The changes introduced by Alvaro Palini allowed Adanti winery to reach
remarkable successes in a short time, therefore becoming the reference model for
dry Sagrantino, as well as for the traditional Passito style. The first great
success arrived with vintage 1985, a wine that still today is capable of
surprising for its qualities and for its evolution. A success confirmed five
years later with vintage 1990. Thanks to the intuition and skill of Alvaro
Palini, it was also produced one of the most renowned and famous wines of Adanti
winery: Arquata Rosso. This elegant wine is created by Cabernet Sauvignon and
Merlot to which is added Barbera: a very well made wine that since the first
year of its production - it was 1981 - has always represented the quality of
Adanti winery and that should certainly be considered - even in the current
vintage 2000 - among the best red wines of Umbria.

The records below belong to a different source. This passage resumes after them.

DFT results

DFT (r2SCAN) run on AlMg5Sc6 in Cmmm, orthorhombic finished: Re(ε) at 633 nm = -4.8, ε″(633 nm) = 19
DFT (r2SCAN) run on RhW3Nb4 in Pmmm, orthorhombic finished: Re(ε) at 633 nm = -12, ε″(633 nm) = 30
DFT (r2SCAN) run on Zn3Pd4Ti in I4/mmm, tetragonal finished: Re(ε) at 633 nm = 6.6, ε″(633 nm) = 35
DFT (r2SCAN) run on CuRhBaSb2 in P4/nmm, tetragonal finished: Re(ε) at 633 nm = -0.73, ε″(633 nm) = 7.8
DFT (r2SCAN) run on SrMnFeP2 in I-4m2 finished: Re(ε) at 633 nm = 7.4, ε″(633 nm) = 14
r²SCAN+rVV10 run on PdYBaSe3 in P21/m, monoclinic finished: Re(ε) at 633 nm = 8.1, ε″(633 nm) = 2.5
DFT (r2SCAN) run on Rh4ZrSc3 in R-3m, rhombohedral finished: Re(ε) at 633 nm = -3.5, ε″(633 nm) = 12
DFT (r2SCAN) run on Ag4Mg7Ca3 in C2/m, monoclinic finished: Re(ε) at 633 nm = -18, ε″(633 nm) = 6.7
DFT (r2SCAN) run on TmAu2 in I4/mmm finished: Re(ε) at 633 nm = 4.7, ε″(633 nm) = 25
DFT (r2SCAN) run on ScCoNiSn in F-43m finished: Re(ε) at 633 nm = 5.0, ε″(633 nm) = 29
DFT (r2SCAN) run on Zn2Ga3Al in Cmmm finished: Re(ε) at 633 nm = -45, ε″(633 nm) = 27
DFT (r2SCAN) run on CeSi5 in Immm, orthorhombic finished: Re(ε) at 633 nm = -3.8, ε″(633 nm) = 30
DFT (r2SCAN) run on NiCe2O2Se2 in P-4m2, tetragonal finished: Re(ε) at 633 nm = 2.4, ε″(633 nm) = 5.8
DFT (r2SCAN) run on LiPa2Pt3 in C2/m finished: Re(ε) at 633 nm = 2.5, ε″(633 nm) = 21
DFT (r2SCAN) run on SnHfMg2 in P4/mmm, tetragonal finished: Re(ε) at 633 nm = 0.55, ε″(633 nm) = 17
DFT (r2SCAN) run on PdRh2Mg6 in P-3m1, trigonal finished: Re(ε) at 633 nm = -7.0, ε″(633 nm) = 12
r²SCAN+rVV10 run on Ag3CaBa2Sb4 in P-4m2, tetragonal finished: Re(ε) at 633 nm = 10, ε″(633 nm) = 10
DFT (r2SCAN) run on MgRu2Si2 in I4/mmm finished: Re(ε) at 633 nm = -2.7, ε″(633 nm) = 23
DFT (r2SCAN) run on AuScSi in Pnma, orthorhombic finished: Re(ε) at 633 nm = 8.5, ε″(633 nm) = 26
DFT (r2SCAN) run on AlZnAu4 in C2/c, monoclinic finished: Re(ε) at 633 nm = -18, ε″(633 nm) = 21
DFT (r2SCAN) run on Sc7Ir2S2 in Imm2 finished: Re(ε) at 633 nm = 1.0, ε″(633 nm) = 13
DFT (r2SCAN) run on Ga5Rh4Co in P4/mmm, tetragonal finished: Re(ε) at 633 nm = 0.34, ε″(633 nm) = 15
DFT (r2SCAN) run on Bi3Nb12Ta in Pmmm, orthorhombic finished: Re(ε) at 633 nm = 0.32, ε″(633 nm) = 29
DFT (r2SCAN) run on Ca3MgZn4 in P4/mmm finished: Re(ε) at 633 nm = -9.0, ε″(633 nm) = 10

Today the technical management of the wine production has passed to Ms. Graziana
Grassini, the clever and talented wine maker from Grosseto. Graziana Grassini
scrupulously continues with her talent to keep the quality of this historical
Umbrian winery high. The result of her skill and of her talent is proven in the
glass: in every Adanti's wine emerges intact the typical quality of the grapes
and the organoleptic sensations typical of wood aging are never intrusive or
inappropriate, while giving the wines a very good olfactory and gustatory
balance. The production of Adanti winery includes both white and red wines.
Among white wines there are Montefalco Bianco (Grechetto, Chardonnay and
Trebbiano Toscano) and the very good Colli Martani Grechetto. The range of red
wines begins with Montefalco Rosso (Sangiovese, Sagrantino, Barbera, Merlot and
Cabernet Sauvignon), followed by Sagrantino di Montefalco and the excellent
Arquata Rosso (Cabernet Sauvignon, Cabernet Franc, Merlot and Barbera). The
production also includes the typical sweet wines of the area and of Umbria such
as Sagrantino di Montefalco Passito and Vinsanto dell'Umbria (Grechetto,
Malvasia, Trebbiano Toscano and Garganega). Finally, with the pomace of
Sagrantino is being produced a grappa distilled with a discontinuous steam
operated alembic still by Distilleria Aquileia.